The guardians along with their sons and daughters buy the new dresses for the Eid celebration. This is a common scenario at almost every shopping mall in the city and other parts of the country. When a child of a able family is busy to buy the new cloth, the street children stare only in their faces.
Imdad, a 12-year street child living in the Dhaka University area told The New Nation on Saturday, “I have a shirt and a pant. I wear it every day. Sometimes I wash it, sometimes I cannot. New dress is a dream to me. I want but how shall I get it?. There is no answer with me.”
“Everyone including my father and mother left me. Eid festival is not for me. It is for them who have parents and money. Eid day and other day are equal to me,” Imdad, who came from Rangpur to survive narrated the story of his distress wailing.
“My father died in an accident two years ago and my mother left me for her happiness. My stepfather did not agree to bear my burden. My relatives also had no kindness for me. So, I decided to come to Dhaka. Till then I have been fighting against the harsh realities,” he said.

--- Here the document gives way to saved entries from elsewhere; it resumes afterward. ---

{"formula": "CrTiHfN3", "sg": "P3m1", "xc": "LAK", "net spin moment [μB/atom]": 0.35}
{"formula": "BaCrO2", "sg": "P4/mmm", "case": "(001) in-plane biaxial strain of -3%, no out-of-plane cell relaxation", "xc": "DFT (PBEsol)", "net spin moment [μB/atom]": 0.00}
{"formula": "VCuI2H", "sg": "P2/m", "case": "on the lattice of VCuI2F", "xc": "r2SCAN meta-GGA", "net spin moment [μB/atom]": 0.00}
{"formula": "CrOCl", "case": "ultrathin sheet, biaxial in-plane strain ε = +0.8%", "xc": "DFT (PBEsol)", "net spin moment [μB/atom]": 1.00}
{"formula": "CrNbO4", "sg": "I-4m2", "case": "biaxially strained by -0.5% in the (110) plane", "xc": "r²SCAN+rVV10", "net spin moment [μB/atom]": 0.50}
{"formula": "Li2CrO3", "sg": "C2/c", "xc": "PBE+U", "net spin moment [μB/atom]": 0.33}
{"formula": "AgMn4O8", "sg": "R-3m", "case": "+2.4% [11-20] uniaxial strain, lateral dimensions fixed", "xc": "DFT (PBEsol)", "net spin moment [μB/atom]": 0.85}
{"formula": "SrCr7O12", "sg": "Im-3", "xc": "r2SCAN meta-GGA", "net spin moment [μB/atom]": 1.00}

Hossain, another 13-year-old homeless child living near the Sadarghat, told this correspondent, “I have to wear dirty uniform because there is no room for me to wash. The people in the city do not take me easily. They called me ‘tokai’ and sometimes they beat me. I become melancholy when I see the children buy new dresses on he occasions of he Eid and national days. I feel to wear new dress but how shall I manage it or who will give me?. So, Eid is for the affluent people, not for the unfortunate like me.”

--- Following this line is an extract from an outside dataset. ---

Compound & Space group & Case & Method & Mean transverse strain [%] \\
\hline
Co3Al & P-3m1 & -2% uniaxial strain along [11-20] & PBE & 0.532 \\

 Hossain used to live with his family in a village of Comilla district. Circumstances changed when his father married another woman and left them. His mother was unable to take care of him.
Like Imdad and Hossain, there are about 12 million street children in the country. The most vulnerable children (MVC) are those who orphans, destitute, abandoned, homeless, shelterless, ill-fed, ill-clothed and devoid of parental care. They sometimes run away to avoid domestic violence, family conflict, poverty, over population, unemployment, family feud, divorced parents (either father or mother alive), river erosion, rural-urban migration, chronic poverty, floods, drought, cyclones, rosy dreams and lofty hopes of better job opportunities in the city centers.

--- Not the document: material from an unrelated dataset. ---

DFT results

HSE06 hybrid DFT gives Zr3GeO8 [P-43m] a calculated energy band gap of 5.70 eV. r2SCAN meta-GGA predicts that magnesium scandium selenide (MgSc<sub>2</sub>Se<sub>4</sub>) [P2<sub>1</sub>/c, #14] has a volume of 23.3 Å³ per atom. r²SCAN+rVV10 predicts that CdSnAsP [I212121] has a K<sub>0</sub> of 62 GPa. r²SCAN+rVV10 gives Tl8Al4Si2Te3Se11 [P1] a K<sub>0</sub> of 18 GPa. r2SCAN meta-GGA gives K<sub>2</sub>PtC<sub>2</sub> (10-10) [P-3m1, #164] an ionisation energy of 1.92 eV. r²SCAN+rVV10 gives the (100) surface of CsSi3P3 [C2/m] an ionisation energy of 3.35 eV. HSE06 hybrid DFT predicts that LaBiGeO6 [P312] has a calculated direct gap E<sub>g</sub>^dir of 3.71 eV. HSE06 hybrid DFT predicts that Sr<sub>4</sub>Ru<sub>2</sub>O<sub>9</sub> [P321, #150] has a calculated energy band gap of 2.74 eV. HSE06+D3 gives PbIn<sub>2</sub>Te<sub>4</sub> [R-3m, #166] a calculated direct gap E<sub>g</sub>^dir of 1.26 eV, a bandgap calculated with spin–orbit coupling (SOC) of 0.66 eV, a ρ of 6.39 g cm⁻³ and an E<sub>compound</sub> − E<sub>competing</sub> phases of 73 meV per atom. rev-vdW-DF2 gives Pd<sub>2</sub>SiSe<sub>4</sub> [I422, #97] a ρ of 5.88 g cm⁻³ and an E<sub>compound</sub> − E<sub>competing</sub> phases of 31 meV per atom. r2SCAN meta-GGA gives V<sub>4</sub>Mn<sub>3</sub>Al [Im-3m, #229] an average energy of a set of vacancies of 1.89 eV. r2SCAN meta-GGA gives Sc<sub>2</sub>ZrGe<sub>3</sub> [Pnma, #62] a net spin moment of 0.00 μB per atom. r2SCAN meta-GGA predicts that LaTiSbO<sub>6</sub> [P2/m, #10] has a K<sub>0</sub> of 140 GPa. r2SCAN meta-GGA predicts that CsNaZr<sub>6</sub>Co<sub>2</sub>P<sub>4</sub>S<sub>4</sub> [R-3m, #166] has a shear modulus G of 50 GPa and an E of 127 GPa. r2SCAN meta-GGA predicts that SrSc<sub>3</sub>InO<sub>2</sub> [P4/nmm, #129] has a heat of formation of -1.96 eV per atom. r2SCAN meta-GGA gives AgCu6O8 [Pmn21] a volume of 11.8 Å³ per atom.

Most of the street children take rice once or twice a day if they have money. Otherwise, they have to starve or remain satisfied with what they find around them through begging or any such mean.
Chairperson of Transparency International Bangladesh Sultana Kamal said, it is very sad that the street children are still deprived of their basic rights in the country.
“The street children are our sons and daughters. It is our duty to save their life and to ensure their bright future. The government should take many initiatives to provide all the facilities to make them assets of the country,” Sultana Kamal said.
The human rights activist also called upon the government as well as the countrymen to work together to improve the condition of the street children and to protect them from the uncertainty.